You have all got the latest and well-publicised feeder space allowances for growing and finishing pigs – well, I hope you have, as it is very important to get this right in terms of growth and feed usage. After this, in feed usage terms, comes the correct through gap allowance for the pigs as they grow. Let's put some figures to this.
Table 1 shows the penalty which can occur when pigs have to work too hard for their feed and I have taken the liberty of extrapolating work done 14 years ago into cost-penalty terms, i.e. meat per tonne of food foregone. This shows that not getting the feeder gap right for the age of pig was equivalent, in those days, to the producer having to pay 14% more for his food.
Things seem much the same today, as American and Canadian researchers have recently found very similar penalties, which I have again calculated out into MTF terms (so much better for pig farmers than the FCR-worsening measurement which researchers still use). The penalty this time was over 20 kg less MTF – but to a heavier slaughter weight than in the Europe of 1995.
Table 1. Incorrect feeder adjustment equals a 14% hike in feed costs.
Too little (a) Adequate (b) Difference
Days to 100 kg 96.3 82.8 13.6 days
Food eaten per pig (kg) 189.7 182.9 5
Saleable meat/tonne of feed (kg) 270 288 +18 (6.7%)
Feeders preset, not adjusted
Feeders adjusted according to consumption residues
Evenness matters, too
Those of you who accompany me on my farm visits know that I am 'hot' on feeder throat gap management, so it was particularly interesting for me to see the following on a large Eastern European farm last year, which had four large nurseries. One was managed very well in this respect, and one very carelessly by a novice stockman. The difference in evenness (i.e. lack of variation particularly at shipping) of the two groups of pigs at 30 kg was obvious.
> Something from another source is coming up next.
eV; (0/−2) at 4.28 eV. That study's energy at a charge of +1 isn't plain r²SCAN's, whose self-interaction tends to spread a carrier. The trapped hole's energy is taken from its orbital, as calculated in the same structure without that carrier. Not all of that study's levels are settled.", "At a charge of 0, it has 6 O at 1.94 to 2.04 Å, where Nb had 6 O at 1.84 to 2.14 Å. At a charge of −2, it has 6 O at 2.11 to 2.32 Å, where Nb had 6 O at 1.84 to 2.14 Å. At a charge of +4, it has 5 O at 1.88 to 2.01 Å, where Nb had 6 O at 1.84 to 2.14 Å (of which 1 O is now 3.63 Å away), and one O atom has moved 1.5 Å away from the defect's site, and two O have formed a bond of 1.43 Å.", "At a charge of +2 it can rearrange, but the best such structure that was found misses being stable by 0.20 eV where it comes nearest: it has 5 O at 1.92 to 2.00 Å, where Nb had 6 O at 1.84 to 2.14 Å (of which 1 O is now 2.55 Å away), and one O atom has moved 0.9 Å towards the defect's site, and two O have formed a bond of 1.47 Å.", "The defect's own relaxation in HSE06 gained 0.18 eV at +4, 0.34 eV at +3, 0.16 eV at +2, 0.44 eV at +1, 0.06 eV at 0, 0.14 eV at −1 and 0.15 eV at −2. With self-interaction taken out, the study in r²SCAN traps a hole 1.00 eV from the valence-band top, at a charge of +1. Methods can differ by half an eV or more on such a carrier, even on one structure.", "The following capture's numbers are only for information, and aren't settled, since one of its two states isn't counted as stable. At a charge of −2 the defect can capture a hole from the valence-band top, which frees 3.91 eV. The atoms then move, by 1.9 amu^½ Å in mass-weighted distance, and give 1.08 eV to phonons, so the emission peaks at 2.83 eV. Of that relaxation, 0.30 eV is the correction for the cell's size, mostly for the ions' polarisation beyond it. The motion and its forces are only those within the cell. By the forces that set off that motion, the phonons' mean energy is 74 meV, and so the Huang–Rhys factor is 15. That makes the band 0.67 eV wide at half its height in the cold, and 0.71 eV at 300 K. The two states' parabolas cross 1.9 eV up, which is the classical barrier to capture without light. Any error in HSE06's gap passes into these energies. This capture is at the level (−1/−2), 3.91 eV above the valence-band top and 1.32 eV below the conduction-band bottom. That isn't among the levels above, since the state at a charge of −1 misses being stable by 0.41 eV where it comes nearest. In that state, with one unpaired electron, it has 6 O at 2.00 to 2.15 Å, where Nb had 6 O at 1.84 to 2.14 Å.", "In such a compound of Nb, HSE06's gap may be too wide as well as too narrow, and the levels' depths err with it."], "on DD-RSH-CAM": ["Our DFT code then relaxed the perfect cell and eight of the defect's structures in DD-RSH-CAM, on the same lattice. The perfect cell's atoms moved by up to 0.08 Å, which gained 1.75 eV, and the defect's structures were given the same moves beforehand. The valence-band top is the perfect cell's highest level, moved by DD-RSH-CAM's step from its k-point to the true top. The gap of 6.29 eV is DD-RSH-CAM's by our DFT code on r²SCAN's structure, plus the 0.26 eV by which relaxing widened it at the cell's k-point. DD-RSH-CAM's share of exact exchange falls from 100% at short range to 20% at long range, which is the inverse of the crystal's electronic permittivity, and is half way between at 0.3 Å. Where a band edge is made of d levels whose shell isn't full, DD-RSH-CAM's gap can be far too wide: by 1 to 3 eV in the monoxides from MnO to NiO (Liu et al., 2020, J. Phys.: Condens. Matter 32, 015502). In our tests it is 0.7 eV too wide in TiO₂, whose shell is empty, and in LiCoO₂, whose cobalt has no moment, it is 6.5 eV where HSE06 gives 4.2.", "The study in r²SCAN has these doubts. At a charge of +3, but for the move of the valence-band top to HSE06's, holes are bound hardly more deeply than in the perfect crystal, if at all, and may lie on the host. So that charge isn't counted. At a charge of −2, but for the move of the conduction-band bottom to HSE06's, electrons are bound hardly more deeply than in the perfect crystal, if at all, and may lie on the host. So that charge isn't counted. The closed shell at a charge of +2 came out unstable beside a stable open one, from whose structure it may not have been started. So a lower form or spin of it may have been missed, and its energy and levels aren't settled. By this method a hole also traps itself in the perfect crystal, by 0.74 eV, so no more than the rest of its depth binds it to the defect. Whether a charge more positive than +2 is stable isn't known, since that turns on an energy that this method can't give. Whether a charge more negative than 0 is stable isn't known, since that turns on an energy that this method can't give. The hybrid started only from its structures, so a level beside a charge of +3, +2 and −2 isn't settled here either.", "At each structure's end our DFT code searched for a lower electronic state, with the net spin free. The atoms were held in that search, so it can miss a state that is lower only once they have moved. For the states that count it found none more than 0.03 eV lower.", "As the Fermi level rises through the gap, the defect's charge seems to go from +4 to +3, then 0, then −2. (+4/+3) isn't settled, and came out 1.80 eV above the valence-band top and 4.49 eV below the conduction-band bottom. (+3/0) isn't settled, and came out 1.86 eV above the valence-band top and 4.43 eV below the conduction-band bottom. It takes more than one electron at once (negative U), and there the charge +2 lies 0.30 eV higher and +1 lies 0.12 eV higher. (0/−2) isn't settled, and came out 5.13 eV above the valence-band top and 1.16 eV below the conduction-band bottom. It takes more than one electron at once (negative U), and there the charge −1 lies 0.26 eV higher.", "Counting from the valence-band top, the study from r²SCAN's energies, in HSE06's gap of 5.0 eV, has (+4/+3) at 0.86 eV; (+3/+1) at 0.89 eV; (+1/0) at 1.00 eV; (0/−2) at 4.28 eV. That puts (+4/+3) 4.17 eV, (+3/+1) 4.14 eV, (+1/0) 4.03 eV and (0/−2) 0.75 eV below HSE06's conduction-band bottom. That study's energy at a charge of +1 isn't plain r²SCAN's, whose self-interaction tends to spread a carrier. The trapped hole's energy is taken from its orbital, as calculated in the same structure without that carrier. Not all of that study's levels are settled.", "At a charge of 0, it has 6 O at 1.93 to 2.02 Å, where Nb had 6 O at 1.83 to 2.13 Å. At a charge of −2, it has 6 O at 2.03 to 2.45 Å, where Nb had 6 O at 1.83 to 2.13 Å. At a charge of +3, with one unpaired electron and 94% of the atoms' spin on two O, it has 5 O at 1.88 to 1.99 Å, where Nb had 6 O at 1.83 to 2.13 Å (of which 1 O is now 2.69 Å away), and one O atom has moved 1.1 Å towards the defect's site, and two O have formed a bond of 1.28 Å. At a charge of +4, it has 5 O at 1.88 to 2.00 Å, where Nb had 6 O at 1.83 to 2.13 Å (of which 1 O is now 3.64 Å away), and one O atom has moved 1.6 Å away from the defect's site, and two O have formed a bond of 1.40 Å.", "The defect's own relaxation in DD-RSH-CAM gained 0.32 eV at +4, 0.62 eV at +3, 0.27 eV at +2, 0.66 eV at +1, 0.06 eV at 0, 0.36 eV at −1 and 0.28 eV at −2. With self-interaction taken out, the study in r²SCAN traps a hole 1.00 eV from the valence-band top, at a charge of +1. Methods can differ by half an eV or more on such a carrier, even on one structure.", "The following capture's numbers are only for information, and aren't settled, since one of its two states isn't counted as stable. At a charge of +3 the defect can capture an electron from the conduction-band bottom, which frees 4.13 eV. The atoms then move, by 2.8 amu^½ Å in mass-weighted distance, and give 1.72 eV to phonons, so the emission peaks at 2.41 eV. Of that relaxation, 0.38 eV is the correction for the cell's size, mostly for the ions' polarisation beyond it. The motion and its forces are only those within the cell. By the forces that set off that motion, the phonons' mean energy is 101 meV, and so the Huang–Rhys factor is 17. That makes the band 0.98 eV wide at half its height in the cold, and 1.00 eV at 300 K. The two states' parabolas cross 0.85 eV up, which is the classical barrier to capture without light. Any error in DD-RSH-CAM's gap passes into these energies. This capture is at the level (+3/+2), 2.16 eV above the valence-band top and 4.13 eV below the conduction-band bottom. That isn't among the levels above, since the state at a charge of +2 misses being stable by 0.30 eV where it comes nearest. In that state, it has 5 O at 1.91 to 1.99 Å, where Nb had 6 O at 1.83 to 2.13 Å (of which 1 O is now 2.58 Å away), and one O atom has moved 1.0 Å towards the defect's site, and two O have formed a bond of 1.44 Å."]}, "run_times": ["HSE06 single point, with a search for lower states, in our DFT code, 2 runs (80 atoms): 329 to 359 s each on 8 vCPUs (AMD EPYC).", "HSE06 relaxation, with a search for lower states, in our DFT code, 9 runs (80 atoms): 281 to 3,025 s each on 8 vCPUs (AMD EPYC, Intel Xeon).", "HSE06 band edges of the host in our DFT code (10 atoms): 14 s on 16 vCPUs (AMD EPYC).", "DD-RSH-CAM single point, with a search for lower states, in our DFT code, 2 runs (80 atoms): 378 to 384 s each on 8 vCPUs (AMD EPYC, Intel Xeon).", "DD-RSH-CAM relaxation, with a search for lower states, in our DFT code, 9 runs (80 atoms): 386 to 5,944 s each on 8 vCPUs (AMD EPYC, Intel Xeon).", "DD-RSH-CAM band edges of the host in our DFT code (10 atoms): 30 s on 16 vCPUs (AMD EPYC).", "HSE06 single point of a reference in our DFT code, 2 runs (1 to 2 atoms): 20 to 36 s each on 8 vCPUs (AMD EPYC).", "r²SCAN single point, with a search for lower states, in our DFT code, 6 runs (80 atoms): 29 to 142 s each on 8 vCPUs (AMD EPYC, Intel Xeon).", "r²SCAN single point of a reference in our DFT code, 2 runs (1 to 2 atoms): 5 s each on 8 vCPUs (AMD EPYC).", "G₀W₀ of the host in our DFT code (10 atoms): 11 s on 16 vCPUs (AMD EPYC).", "G₀W₀ of a doped supercell in our DFT code (80 atoms): 52 s on 16 vCPUs (AMD EPYC)."]}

Now the owner is a remarkable man. Instead of rushing off to bawl out the errant stockman, he agreed to my cheeky suggestion (in the cause of science!) to leave things as they were for the moment and put through just one more batch and try to measure the difference in variation at shipping.
In return I would calculate just how much the difference in stockmanship was costing him at slaughter weight, which could use as an object lesson for all his (132!) workers.
The results have just come in (Table 2). They enable me to put some econometrics to the age-old problem of too wide a 'close-out' window and consequent inefficient use of expensive finishing accommodation – not to mention being obliged to ship out under weights. Or being forced to put the laggards into a spare pen elsewhere, which is often an all too bloody business in both senses of the word!
Assuming that finishing housing costs can be around 8% of total finished pig costs today, the results in Table 2 suggest that the inexperienced nursery stockman's casual attention to feeder management was costing my client a reduction in gross margin of 11%/pigs on underutilised housing costs alone.
Thankfully I was not there to witness the eventual interview!
Table 2. Effect of careful feeder throat* supervision on liveweight evenness at shipping.
Pigs remaining at less than Median of the variation in
shipping weight at shipping liveweight
Poor adjustment – less than
once weekly/feeder 87% 12 kg
Daily supervision and
adjustment if required 36% 5 kg
* Plate feeders
** Once 10% of the batch were estimated to have reached contract weight.